Union spokesman Kwon Oh-il said the 46,000-strong labor union will put down tools for eight hours each on Friday and Monday to press its demand for higher wages and more fringe benefits.
"The management's proposals fell short of our union's expectations," Kwon said by phone from Ulsan, home to Hyundai's main production facility, located some 410 kilometers southeast of Seoul. He did not elaborate on the management's proposals.
Still, Kwon said his union will sit down for talks with the management on Tuesday for a second round of negotiations.
The management called on union leaders to negotiate their way out of the dispute.
"The union needs to show a mature attitude by focusing on negotiations rather than strikes that bring harm to both the union and the management if the union truly wants to resolve the issue," said a company official involved in the labor issue.
Hyundai's union is demanding, among other things, a hike of 130,498 won (US$117) in basic salaries and a one-year extension of the retirement age to 61, as well as a performance-based bonus equal to 30 percent of the company's net profit last year, which reached 9 trillion won.
It also called for 10 million won each for workers' children who choose to seek employment instead of going to college.

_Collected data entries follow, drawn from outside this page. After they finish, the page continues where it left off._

Hf 6.81 8.004 1.645
O 1.17 0.305 1.747
O 3.576 4.907 1.724
O 8.273 2.698 1.772
O 5.828 9.742 1.864
O 10.618 7.35 1.982
O 5.436 1.447 2.332
O 7.723 6.164 2.425
O 10.098 10.693 2.36
O 0.881 3.764 2.502
O 3.261 8.342 2.53
O 10.786 1.74 2.704
O 8.595 8.665 2.715
O 6.267 4.027 2.792
O 1.621 6.261 2.826
O 3.807 10.951 2.78
O 8.093 0.549 3.225
O 3.491 2.84 3.189
O 10.302 5.114 3.215
O 1.204 9.721 3.227
O 5.853 7.575 3.458
Hf 7.106 2.287 3.629
Hf 2.589 4.617 3.649
Hf 0.307 11.544 3.601
Hf 9.476 6.962 3.672
Hf 4.806 9.345 3.711
Hf 3.937 1.052 3.984
Hf 8.638 10.313 4.049
Hf 10.823 3.35 4.098
Hf 6.295 5.689 4.12
Hf 1.743 7.93 4.077
O 1.9 0.763 4.404
O 8.818 3.006 4.494
O 4.293 5.383 4.454
O 6.626 10.017 4.453
O 11.195 7.566 4.551
O 5.823 1.313 5.015
O 10.506 10.563 5.015
O 1.268 3.632 5.067
O 8.182 5.932 5.082
O 3.608 8.245 5.128
O 11.118 1.484 5.325
O 4.347 10.719 5.349
O 6.559 3.779 5.373
O 2.027 6.072 5.4
O 8.924 8.391 5.393
O 3.55 2.057 5.865
O 10.452 4.388 5.914
O 1.329 8.996 5.887
O 8.237 11.357 5.873
O 5.926 6.604 6.027
Hf 1.561 1.733 6.247
Hf 8.444 4.056 6.298
Hf 3.902 6.34 6.322
Hf 10.832 8.611 6.31
Hf 6.252 10.971 6.264
Hf 9.856 0.46 6.646
Hf 5.268 2.738 6.676
Hf 0.728 5.039 6.717
Hf 3.076 9.654 6.7
Hf 7.661 7.35 6.752
O 4.311 4.516 7.126
O 6.706 9.15 7.112
O 2.117 11.462 7.073
O 8.965 2.292 7.186
O 11.249 6.822 7.198
O 10.815 10.312 7.613
O 6.162 1.055 7.674
O 1.588 3.344 7.689
O 8.508 5.653 7.732
O 3.963 7.954 7.727
O 0.042 1.274 7.97
O 6.943 3.618 7.997
O 2.394 5.894 8.007
O 4.74 10.52 7.963
O 9.331 8.169 8.101
O 8.719 0.123 8.431
O 4.187 2.396 8.508
O 1.939 9.28 8.458
O 11.062 4.654 8.586
O 6.605 7.043 8.67
Hf 7.823 1.902 8.914
Hf 3.233 4.164 8.932
Hf 5.656 8.831 8.937
Hf 1.065 11.106 8.861
Hf 10.18 6.447 9.019
Hf 9.337 9.936 9.211
Hf 4.671 0.595 9.3
Hf 2.478 7.519 9.31
Hf 0.052 2.85 9.361
Hf 6.983 5.194 9.369
O 2.675 0.187 9.736
O 7.411 9.513 9.717
O 4.973 4.937 9.815
O 0.476 7.107 9.821
O 9.523 2.397 10.004
O 11.212 9.998 10.185
O 6.552 0.878 10.314
O 1.884 3.162 10.29
O 8.841 5.338 10.323
O 4.353 7.754 10.327
O 0.395 0.916 10.58
O 7.175 3.355 10.597
O 2.699 5.625 10.641
O 5.153 10.23 10.58
O 4.208 1.738 11.03
O 2.076 8.872 11.002
O 9 11.016 10.967
O 9.689 7.682 11.066
O 11.109 3.919 11.235
Hf 9.065 3.733 11.541
O 6.619 6.11 11.534
Hf 0.151 8.295 11.533
Hf 2.274 1.199 11.56
Hf 4.603 5.952 11.573
Hf 7.169 10.481 11.582
Hf 3.746 9.427 11.805
Hf 5.943 2.21 11.87
Hf 10.739 11.366 11.906
Hf 1.397 4.585 11.97
Hf 8.211 7.071 12.385
O 7.114 8.716 12.36
O 3.186 11.175 12.406
O 4.963 4.028 12.498
O 1.223 6.941 12.686
O 5.867 0.168 12.784
O 2.456 2.98 12.794
O 10.997 9.67 12.775
O 3.845 7.681 12.921
O 7.704 2.62 13.014
O 0.699 0.6 13.12
O 9.373 5.18 13.05
O 3.131 5.367 13.266
N 9.123 0.483 13.417
O 8.321 11.099 13.462
Si 3.811 3.489 13.587
Si 2.571 6.878 13.614
O 4.656 1.99 13.707
O 0.465 4.716 13.724
O 10.057 2.899 13.802
Si 5.222 0.537 14.229
Si 8.729 2.027 14.171
Si 10.424 4.49 14.158
O 8.424 7.218 14.336
O 1.714 9.801 14.255
Si 1.036 11.305 14.483
O 4.367 11.033 14.925
O 3.672 3.73 15.145
O 2.367 7.407 15.119
O 6.342 0.788 15.327
O 11.101 11.092 15.276
O 1.944 0.507 15.482
Si 1.823 8.864 15.602
O 8.295 2.248 15.711
O 10.238 4.72 15.731
Si 8.541 7.752 15.849
O 9.259 9.208 15.783
Si 3.29 11.213 16.146
O 0.358 8.763 16.249
Si 10.629 9.882 16.265
Si 6.874 1.826 16.438
O 5.882 3.102 16.54
O 7.082 7.849 16.52
Si 4.425 3.839 16.563
O 2.82 9.713 16.569
O 4.567 5.426 16.746
O 9.376 6.812 16.88
Si 10.392 5.584 17.108
O 0.421 6.176 17.344
O 3.724 0.536 17.369
O 3.438 3.16 17.637
O 4.792 7.926 17.662
O 10.447 10.48 17.724
O 7.033 1.072 17.844
Si 6.329 8.443 17.815
O 6.562 10.037 17.757
Si 4.304 6.414 17.997
Si 3.163 1.734 18.348
O 10.09 4.681 18.435
O 2.769 6.409 18.427
O 1.6 1.513 18.667
Si 1.204 6.523 18.731
Si 7.035 11.247 18.725
O 5.237 5.795 19.159
Si 10.082 10.859 19.243
O 6.835 7.869 19.264
O 0.897 8 19.29
O 8.48 10.982 19.393
O 10.699 0.687 19.572
O 4.027 1.724 19.691
Si 0.547 1.548 19.918
Si 10.881 4.497 19.874
O 0.693 5.49 19.858
O 5.892 11.306 19.856
O 11.472 3.035 20.117
Si 6.329 6.551 20.076
O 10.66 9.729 20.237
O 7.57 5.577 20.37
O 1.857 10.14 20.443
Si 0.645 9.043 20.48
Si 4.848 0.769 20.698
O 9.917 4.827 21.125
O 1.302 1.012 21.259
O 5.914 1.695 21.47
O 5.55 6.846 21.48
Si 8.413 5.027 21.641
Si 2.261 11.213 21.612
O 3.861 11.53 21.596
O 5.256 4.195 21.89
O 0.618 8.426 21.987
O 7.772 3.604 22.148
Si 6.269 3.004 22.329
Si 5.06 5.687 22.505
O 8.341 6.162 22.817
O 3.555 5.811 23.021
O 1.753 10.551 23.025
Si 0.77 9.27 23.365
O 5.984 5.76 23.84
O 6.027 2.489 23.858
O 10.797 9.76 23.909
Si 7.356 6.548 24.057
O 10.132 0.66 24.274
O 1.656 4.761 24.295
O 7.072 8.111 24.295
O 11.27 2.95 24.36
O 8.289 10.355 24.448
O 3.508 1.393 24.544
Si 3.193 5.179 24.477
O 1.331 8.325 24.553
O 10.627 5.438 24.737
Si 9.819 10.72 24.745
Si 4.769 2.421 24.844
O 4.06 3.861 24.875
Si 0.311 4.344 25.011
Si 11.086 1.581 25.15
Si 7.27 9.395 25.269
O 8.066 5.973 25.418
O 3.463 6.218 25.636
O 1.109 1.031 25.651
O 5.937 10.191 25.677
Si 9.646 6.167 25.783
Si 2.743 1.067 25.937
O 10.107 7.678 25.991
Si 1.381 8.188 26.152
O 5.183 1.821 26.323
O 9.973 10.742 26.372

The negotiations came a day after Hyundai Motor Chairman Chung Mong-koo met with Gov. Nathan Deal of Georgia in Seoul ahead of Deal's trip to China and Japan between Thursday and next Friday.
Hyundai officials declined to elaborate on the meeting. Still, the rare meeting raised speculation that Deal may have asked Chung to expand Kia Motors' assembly plant in Georgia, which currently has the annual production capacity of 360,000 units.
Kia is Hyundai's smaller sister company, and the two together form the world's fifth-largest carmaker.
Hyundai has a separate assembly plant in Montgomery, Alabama, which has an annual production capacity of 360,000 units.
Repeated calls to Deal's office seeking comment went unanswered late Thursday. An email seeking comment from Deal was also not immediately returned.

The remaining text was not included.